While we’re on the subject of tax, the UK government tax collector, HMRC, announced today that it would appeal against the Tribunal decision in the Rangers tax case.
The tax case was instrumental in bankrupting the company that owned Rangers football club, which as a result led the football club being reformed under the ownership of a new company, and obliged to enter the Third Division of the Scottish Football League (see an earlier blog on the rights and wrongs of this).
The case concerned Employee Benefit Trusts (EBT). These have been used as a legal means of tax avoidance by many companies in the UK, much to the annoyance of HMRC. The basic point is that you pay income tax (PAYE) on earnings, but not on a loan. So clever tax experts figured out that if you ran/owned a company, set up a trust for your own benefit, and arranged for the company to pay loans to the trust, which you could then use as income, you wouldn’t have to pay PAYE. The catch is that in principle the loans would be repayable if the company asked for the money back, whereas obviously salaries are not. But then if you controlled the company, you could be sure that the loans would never have to be repaid. As I say, clever. Of course, HMRC is apoplectic about these schemes, and wants them made illegal, but right now they are legal.
Rangers used EBT schemes to “give money to players” throughout the 2000s, in effect meaning they got their players tax free. HMRC’s case was that in reality these were not real loans, so it is inconceivable that a player would ever agree to pay them back- it just makes no sense. But apparently this didn’t impress a majority of the Tribunal, which held that since the EBT was drawn up legally, that was enough: “the loans were recoverable”.
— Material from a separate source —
and to trap each molecule that strikes it while it's empty. Desorption follows from that by detailed balance. “At once” marks a constant over kT/h, about 10¹³ s⁻¹, where this theory fails and no spread is given. A reaction's rate is how fast an unreacted site is converted for good, if that were its only reaction. A product can fall back until its by-product leaves, or until a further step uses it up, which is assumed to take a second. Only the time that a site spends unreacted is counted, so a rate can exceed that step's. The rate includes the wait for a molecule, so it can't exceed the collisions, and methods that all reach that limit may still differ on the barrier. Tunnelling, other conformers and a weakly bound molecule's free gliding are left out, so the spread isn't the whole error. These are single steps on an ideal face, and not rates of growth.", "celsius": [150, 250, 350, 450], "gas_pressure_Pa": 10, "log10_collisions_with_a_site_per_second": [4.3, 4.3, 4.2, 4.2], "the_whole_molecule": {"vibrations": "calculated", "entropy_of_adsorption_J_per_mol_K_at_250_C_and_1_bar": -138, "desorption": {"log10_prefactor_per_second_at_250_C": 15.2, "arrhenius_activation_energy_eV_at_250_C": {"r²SCAN+rVV10": 0.53, "rev-vdW-DF2": 0.38, "optB88-vdW": 0.59, "HSE06-D3(BJ)": 0.58, "ωB97M-V": 0.51}, "log10_rate_constant_per_second": {"r²SCAN+rVV10": [8.9, 10.1, 10.9, 11.5], "rev-vdW-DF2": [10.6, 11.5, 12.1, 12.5], "optB88-vdW": [8.2, 9.5, 10.4, 11.1], "HSE06-D3(BJ)": [8.2, 9.6, 10.5, 11.1], "ωB97M-V": [9.1, 10.3, 11.1, 11.6], "spread": [2.4, 2.0, 1.7, 1.4]}}, "log10_share_of_sites_taken_if_it_did_not_react": {"r²SCAN+rVV10": [-4.6, -5.9, -6.7, -7.3], "rev-vdW-DF2": [-6.3, -7.3, -7.9, -8.3], "optB88-vdW": [-3.9, -5.3, -6.2, -6.9], "HSE06-D3(BJ)": [-4.0, -5.4, -6.3, -6.9], "ωB97M-V": [-4.8, -6.1, -6.9, -7.4], "spread": [2.4, 2.0, 1.7, 1.4]}}, "reactions": [{"equation": "O–H* + RuO₄ → O–RuO₃(OH)*", "note": "By r²SCAN+rVV10 at 150 °C its product mostly falls back, so its rate rests on the assumed further step, and would be higher if that is quicker.", "vibrations": "calculated", "over_its_transition_state_from_the_bound_molecule": {"log10_prefactor_per_second_at_250_C": 11.0, "arrhenius_activation_energy_eV_at_250_C": {"r²SCAN+rVV10": 1.13, "rev-vdW-DF2": 1.06, "optB88-vdW": 1.09, "HSE06-D3(BJ)": 1.35, "ωB97M-V": 1.44}, "log10_rate_constant_per_second": {"r²SCAN+rVV10": [-2.4, 0.2, 1.9, 3.2], "rev-vdW-DF2": [-1.6, 0.8, 2.5, 3.7], "optB88-vdW": [-1.9, 0.5, 2.2, 3.4], "HSE06-D3(BJ)": [-5.1, -2.0, 0.1, 1.6], "ωB97M-V": [-6.1, -2.8, -0.6, 1.0], "spread": [4.5, 3.6, 3.1, 2.7]}}, "log10_reverse_rate_constant_per_second": {"r²SCAN+rVV10": [12.1, 12.1, 12.0, 12.0], "rev-vdW-DF2": [12.5, 12.4, 12.3, 12.2], "optB88-vdW": [12.1, 12.1, 12.0, 12.0], "HSE06-D3(BJ)": [11.7, 11.7, 11.7, 11.8], "ωB97M-V": [10.1, 10.5, 10.7, 10.9], "spread": [2.4, 1.9, 1.6, 1.3]}, "log10_rate_of_first_reaching_its_product_per_site_per_second": {"r²SCAN+rVV10": [-7.0, -5.7, -4.8, -4.2], "rev-vdW-DF2": [-7.9, -6.4, -5.4, -4.7], "optB88-vdW": [-5.8, -4.8, -4.0, -3.4], "HSE06-D3(BJ)": [-9.1, -7.4, -6.2, -5.3], "ωB97M-V": [-10.9, -8.9, -7.5, -6.5], "spread": [5.1, 4.1, 3.5, 3.1]}, "log10_rate_per_site_per_second": {"r²SCAN+rVV10": [-19.1, -17.8, -16.9, -16.2], "rev-vdW-DF2": [-20.4, -18.8, -17.7, -16.9], "optB88-vdW": [-17.9, -16.8, -16.0, -15.5], "HSE06-D3(BJ)": [-20.7, -19.1, -17.9, -17.1], "ωB97M-V": [-21.1, -19.4, -18.2, -17.3], "spread": [3.2, 2.6, 2.2, 1.8]}}]}, "run_times": ["placing of the adsorbate's starts, by geometry alone: 2 s on 4 vCPUs (AMD EPYC).", "relaxations with a learned potential, and not DFT, 2 runs (106 atoms): 4 to 22 s each on one shared H100.", "anneals by molecular dynamics, and relaxations with a learned potential, and not DFT, 2 runs (106 atoms): 35 to 47 s each on one shared H100.", "search for poses with the learned potential PET-MAD-S 1.6.0 and D3 (106 atoms): 1,165 s on 16 vCPUs (AMD EPYC).", "r²SCAN+rVV10 relaxation, with the learned potential PET-MAD choosing the steps, 9 runs (101 to 106 atoms): 35 to 61 s each on 16 vCPUs (AMD EPYC).", "r²SCAN+rVV10 single point, with a search for lower electronic states, 9 runs (101 to 106 atoms): 39 to 147 s each on 16 vCPUs (AMD EPYC).", "r²SCAN+rVV10 relaxation of a molecule in the DFT code, with the learned potential PET-MAD choosing the steps (5 atoms): 27 s on 8 vCPUs (AMD EPYC).", "r²SCAN+rVV10 single point of a molecule in the DFT code, with a search for lower electronic states, 2 runs (5 atoms): 30 to 35 s each on 8 vCPUs (AMD EPYC).", "search for the step's paths with the learned potential PET-MAD and D3(BJ) (106 atoms): 3,467 s on 16 vCPUs (Intel Xeon).", "first guesses at the step's saddles with the learned potential PET-MAD and D3(BJ) (106 atoms): 451 s on 16 vCPUs (AMD EPYC).", "searches for saddles and their ends with a learned potential, and not DFT, 3 runs (106 atoms): 29 to 116 s each on one shared H100.", "turning groups about their bonds, with no energies: 2 s on 4 vCPUs (Intel Xeon).", "checks of the proposed structures with the learned potential PET-MAD and D3(BJ) (106 atoms): 230 s on 8 vCPUs (AMD EPYC).", "r²SCAN+rVV10 search for saddles and their ends in the DFT code, with the learned potential PET-MAD choosing the steps (106 atoms): 1,037 s on 16 vCPUs (AMD EPYC).", "rev-vdW-DF2 single point of a molecule in the DFT code, with a search for lower electronic states (5 atoms): 14 s on 8 vCPUs (AMD EPYC).", "optB88-vdW single point of a molecule in the DFT code, with a search for lower electronic states (5 atoms): 13 s on 8 vCPUs (AMD EPYC).", "HSE06-D3(BJ) single point of a molecule in the DFT code, with a search for lower electronic states (5 atoms): 16 s on 8 vCPUs (AMD EPYC).", "ωB97M-V single point of a molecule in the DFT code, with a search for lower electronic states (5 atoms): 36 s on 8 vCPUs (AMD EPYC).", "rev-vdW-DF2 single point, with a search for lower electronic states, 2 runs (101 to 106 atoms): 26 to 33 s each on 16 vCPUs (AMD EPYC).", "optB88-vdW single point, with a search for lower electronic states, 2 runs (101 to 106 atoms): 33 to 44 s each on 16 vCPUs (AMD EPYC).", "HSE06-D3(BJ) single point, with a search for lower electronic states, 2 runs (101 to 106 atoms): 13 to 18 s each on one H200.", "ωB97M-V single point, with a search for lower electronic states, 2 runs (101 to 106 atoms): 24 to 28 s each on one H200.", "rev-vdW-DF2 single points on 3 structures in the DFT code, with a search for lower electronic states (106 atoms): 130 s on 16 vCPUs (AMD EPYC).", "optB88-vdW single points on 3 structures in the DFT code, with a search for lower electronic states (106 atoms): 138 s on 16 vCPUs (AMD EPYC).", "HSE06-D3(BJ) single points on 3 structures in the DFT code, with a search for lower electronic states (106 atoms): 69 s on one H200.", "ωB97M-V single points on 3 structures in the DFT code, with a search for lower electronic states (106 atoms): 139 s on one H200.", "r²SCAN+rVV10 single points on 3 structures in the DFT code, with a search for lower electronic states (106 atoms): 1,160 s on 16 vCPUs (Intel Xeon).", "r²SCAN+rVV10 force constants by finite differences in the DFT code, 4 runs (101 to 106 atoms): 174 to 538 s each on 16 vCPUs (AMD EPYC).", "r²SCAN+rVV10 force constants by finite differences in the DFT code (5 atoms): 96 s on 8 vCPUs (AMD EPYC)."]}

The decision is 145 pages long, and lightened only by the
Pulp Fiction Reservoir Dogs anonymisation of the trust beneficiaries: “Mr Blue, Mr Yellow, and Mr Green, Mr Black, Mr Magenta, and Mr Red”. Disappointingly there is no Mr Pink, though “Mrs Crimson” may or may not be flattered by the choice of colour.
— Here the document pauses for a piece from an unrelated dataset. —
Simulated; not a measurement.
{"formula": "Sr6Al7O16F", "space_group": "I-42d", "property": "point defect", "of": {"defect": "Al vacancy", "site": ["Al", "16e", 0.0163, 0.7301, 0.392]}, "method": {"name": "r²SCAN supercell at one k-point, searched from several starting structures in PBEsol, corrected for its size, and set against HSE06's band edges", "program": "VASP 6.6.1, with our DFT code for the band edges and the permittivity, and pydefect 0.10.1 for the correction"}, "notes": ["The remaining notes are on the crystal's structure and ground state.", "The gap in r²SCAN is typically 20 to 30% too narrow, by our tests."], "caution": "Some of these results are doubtful; see the notes after them.", "structure": {"cell": {"a": 12.376, "c": 12.187}, "sites": [["Sr", "8c", 0, 0, 0.2993], ["Sr", "8d", 0.1057, 0.25, 0.125], ["Sr", "8d", 0.6403, 0.25, 0.125], ["Al", "4a", 0, 0, 0], ["Al", "8d", 0.3731, 0.25, 0.125], ["Al", "16e", 0.0163, 0.7301, 0.392], ["O", "16e", 0.0378, 0.2021, 0.7262], ["O", "16e", 0.048, 0.6021, 0.3373], ["O", "16e", 0.0669, 0.1907, 0.3119], ["O", "16e", 0.1474, 0.7153, 0.8309], ["F", "4b", 0, 0, 0.5]], "relaxed_in": "r²SCAN", "starting_structure": "a guess, made by putting other elements into another crystal's structure, and relaxing or resizing it with learned potentials"}, "values": {"stable_charges": null, "transition_levels": null, "formation_energy_with_fermi_level_at_valence_band_top_eV": null, "formation_energy_with_fermi_level_in_mid_gap_eV": null}, "ground_state": {"method": "r²SCAN", "program": "our DFT code", "energy_above_hull_meV_per_atom": 1, "magnetic_order": "none"}, "notes_on_the_results": {"notes": ["Charges from +3 to −3 were calculated, in a supercell of 60 atoms whose images lie 10.7 Å apart. There, at one mean-value k-point, away from Γ, VASP relaxed 61 defect structures with PBEsol, and then, with r²SCAN, the best at each charge that the defect held. A relaxation stops, often at its first step in the second functional, once it is predicted to gain under 4 meV more in the first or 8 meV in the second, and that gain is counted. One that runs out of steps may have up to 50 meV left. The size correction (after Kumagai and Oba) uses a static permittivity of 9.0 to 9.4 by axis. Of two sites it is on the one that is lowest at a charge of −3, by 1.11 eV in PBEsol. Its other charges were started only there, and on another site its levels may differ.", "The band edges are HSE06's, by our DFT code, 5.3 eV apart. Aligned by the mean electrostatic potential, HSE06's valence-band top lies 0.79 eV below r²SCAN's, and its conduction-band bottom 0.30 eV above r²SCAN's, whose gap is 4.17 eV with the supercell's settings. Unless it is said below, a deep level stays put while those edges move, so its depth changes by that edge's shift.", "The defect's levels aren't settled, since at a charge of −3 the whole cell rearranged. Started from the same rearrangement, the perfect supercell gains nothing that matters in PBEsol, so the rearrangement is the defect's own, and reaches too far for this cell.", "The study goes on without counting those runs of the defect, so none of the numbers below is settled. That leaves no calculated state at a charge of −3, though one there may be stable. It may lie far lower, so any formation energy below may be far too high, and any charge beyond those that were calculated is a guess. As the Fermi level rises through the gap, the defect's charge goes from +2 to +1, then 0, then −1, then −2. (+2/+1) lies 0.88 eV above the valence-band top and 4.38 eV below the conduction-band bottom. (+1/0) lies 2.08 eV above the valence-band top and 3.18 eV below the conduction-band bottom. (0/−1) lies 2.14 eV above the valence-band top and 3.12 eV below the conduction-band bottom. (−1/−2) lies 3.02 eV above the valence-band top and 2.24 eV below the conduction-band bottom.", "At a charge of −2, with one unpaired electron and 88% of the atoms' spin on one O, its 4 nearest O (at first 1.72 to 1.79 Å away) move by 0.1 to 0.6 Å outwards. At a charge of −1, one F atom nearby moves 3.4 Å, into the empty site, and then has 3 Sr at 2.35 to 2.38 Å, and two O have formed a bond of 1.54 Å. At a charge of 0, with one unpaired electron and 90% of the atoms' spin on two O, one O atom nearby moves 3.7 Å, into the empty site, and then has 1 O at 1.38 Å, while one other O atom moves 2.2 Å away from the site. At a charge of +1, one F atom nearby moves 3.4 Å, into the empty site, and then has 3 Sr at 2.39 Å and 1 O at 2.85 Å, and 3 atoms have between them formed 2 O–O bonds of 1.46 Å. At a charge of +2, with one unpaired electron and 88% of the atoms' spin on four O, one F atom nearby moves 3.4 Å, into the empty site, and then has 3 Sr at 2.41 to 2.45 Å and 1 O at 2.66 Å, and 3 atoms have between them formed 2 O–O bonds of 1.39 Å.", "Formation energy, not settled: 4.45 eV with the Fermi level in mid-gap (1.98 eV at the valence-band top and −0.42 eV at the conduction-band bottom), under the conditions of growth that favour the defect most, with a chemical potential, counted from the element at 0 K, of −7.00 eV for Al, in equilibrium with O₂ gas at 1000 K and 1 bar, solid Sr₃Al₄O₉ (structure by analogy), solid Sr₂Al₃O₆F (structure by analogy) and solid Sr₃AlO₄F from the Materials Project. Under the conditions that favour it least, it costs 6.32 eV more. Where the energy is below zero, the defect would form until it had moved the Fermi level.", "At a charge of −2 the defect can capture a hole from the valence-band top, which frees 3.02 eV. Its luminescence isn't settled, since its levels aren't, so these numbers are only for information. The atoms then rearrange, by 20.9 amu^½ Å in mass-weighted distance, and give 2.58 eV to phonons, so the emission peaks at 0.44 eV. Of that relaxation, 0.42 eV is the correction for the cell's size, mostly for the ions' polarisation beyond it. The motion and its forces are only those within the cell. An atom moves by 1.5 Å or more, so that distance is too long if a like site lies nearer. By the forces that set off that motion, the phonons' mean energy is 14 meV, and so the Huang–Rhys factor is 182. That makes the band 0.45 eV wide at half its height in the cold, and 0.87 eV at 300 K. The two states' parabolas cross 0.02 eV up, which is the classical barrier to capture without light. Any error in HSE06's gap passes into these energies.", "At a charge of +3, +2 and −1 at least one starting structure didn't settle, or rearranged the whole cell, and is left out. It didn't settle on every site, so a lower one may have been missed. At a charge of −1 or above, the vacancy's holes can bond the anions around it in many ways. So further starting structures brought those anions together, or moved one towards the empty site. The most promising new structures, if any, were also relaxed in r²SCAN, and count where it finds them clearly lower. A still lower one isn't ruled out.", "These further numbers aren't settled. A state at a charge of −3 isn't counted, since the whole cell rearranged. If it is counted, then by r²SCAN's own states, at +3, +2, +1, 0, −1, −2 and −3, (−2/−3) lies 1.79 eV below the conduction-band bottom.", "At a charge of −1, +1 and +2 it has in effect become F on Al's site beside a vacancy of F. No barrier to that change was calculated, so a plain vacancy may persist, with other levels. Only the nearest neighbours are listed, so longer bonds may be left out."], "on_the_method": {"known_error": "This sort of defect wasn't checked systematically, but donors' levels deeper than 0.1 eV were 0.4 eV from measured ones on average, and anion vacancies' 0.6 eV; formation energies were 0.5 eV off for Schottky and Frenkel pairs, nearly all in halides, and a like calculation of neutral oxygen vacancies was 0.8 eV off."}}, "run_times": {"this_property": ["Our DFT code, r²SCAN single point (60 atoms, 16 k-points): 46 s on 4 vCPUs (Intel Xeon).", "Our DFT code, HSE06 single point (60 atoms, 2×2×2 k-mesh): 3.4 min on 32 vCPUs (Intel Xeon).", "Our DFT code, r²SCAN single point with band energies (60 atoms, 3×3×3 k-mesh, bands at 4 k-points): 20 s on 16 vCPUs (Intel Xeon).", "Our DFT code, r²SCAN DFPT Γ-point phonons, permittivity and Born charges with their ground state (60 atoms, 16 k-points, further k-points of its own for the field's response): 4.0 min on 16 vCPUs (Intel Xeon).", "pydefect, finite-size charge corrections, 67 runs: 1 to 4 s each on 4 vCPUs, summing to 2.5 min.", "Its runs, timed or not, include those on the perfect crystal, and any on an element, but not those behind its hull of competing phases."]}}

This is one of those cases where legal formalism comes up against economic reality. It surely makes no sense to say that players from ten years ago are going to repay what they were paid just because under the strict letter of the law the payment was dressed up as a loan.
But if HMRC loses the appeal, this does raise the interesting, albeit hypothetical, question of what would have happened to Rangers if the case had never been brought. Maybe they would never gone under.
But more practically, maybe other clubs will adopt this practice- turning the UK into a football player tax haven.